I need a new passport for an upcoming trip to Tokyo, Japan. So I sent in my application two Fridays ago.
And the State Department rejected it, the bastards. They didn’t like my photo. Said the dimensions or background were wrong. I have the memo. No biggie. I’ll just pay closer attention to the required photo specs, have my wife take another picture of me, and re-send the application in a couple of days.
I’ve got 2 1/2 months until I need the document anyway. Maybe I should get a haircut first.

But this upcoming Tokyo trip is a huge deal for me, a potential life-changer. So for a few minutes this morning I felt impatient and considered trying to re-shoot my passport photo myself.

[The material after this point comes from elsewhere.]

GGA-PBEsol run on monoclinic Ga4AlP4Sb (space group Cm, No. 8) finished: lowest q = 0 optical phonon frequency ν_opt (minus sign if imaginary) = 57.85 1/cm
MACE-MPA-0 (machine-learned potential) run on hexagonal CaCuBi (space group P6_3mc, No. 186) finished: lowest q = 0 optical phonon frequency ν_opt (minus sign if imaginary) = 58.44 1/cm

And while I thought about how to take the passport self portrait, I looked in my bathroom mirror to see how presentable I was.
Then I remembered it was Martin Luther King Day.
So as I looked over my face, noted my features and how they have aged in nearly 48 years, I asked myself a pretty serious question: Does the color of my face matter any more now than it did when I was four years old and this great man was still alive, still fighting for all of our rights and, more importantly, for our dignity?
“Yes,” was the brutally honest answer I gave myself, as my eyes welled up with tears.
And they were tears for this great man, tears for myself, and tears for the state of things that makes the color of my skin perhaps more important to some people now than it was when that coward shot my hero down in Memphis on an April evening in 1968.

judi (@togainunochi)
/ January 17, 2012It’s unfortunate that there are as many cowards as there are heroes, or perhaps there are more cowards. I have seen to many of my heroes fall in my life time. I keep hoping that it will stop. Then again, I’ve been hoping for a long time that color, shape, size, etc would mean nothing. That we could greet our fellow man with nothing but open arms.
Dan Ryan
/ January 17, 2012Well said.
Dave
/ January 18, 2012I was in the third grade when he was assassinated, and then a few months later, RFK. when King was gunned down, they sent us all home from school for fear of rioting that might have broken out. NYC actually stayed very calm as opposed to other sections of the country which lit up like a massive bonfire.
Dan Ryan
/ January 19, 2012It was a wretched time, from which we have yet to recover.
@Crank_Dub
/ January 25, 2012I don’t think they rejected the photo just because of the background Dan (although it’s certainly wrong). A.f.a i.k. you’re not allowed to smile in passport photos either.
The reason for this is that the saliva produced by smiling might stick the pages of the passport together resulting in a delay of o.38 seconds per passport at passport control. When extrapolated out to all the passports in all the airports in America it would result in a delay equivalent to all the passengers on the Titanic travelling to the moon and back 48,963 times a year. This would be grossly unfair on Kate Winslet.
Dan Ryan
/ January 25, 2012I’m sure that this is correct in the reality in which you currently find yourself, Crank Man.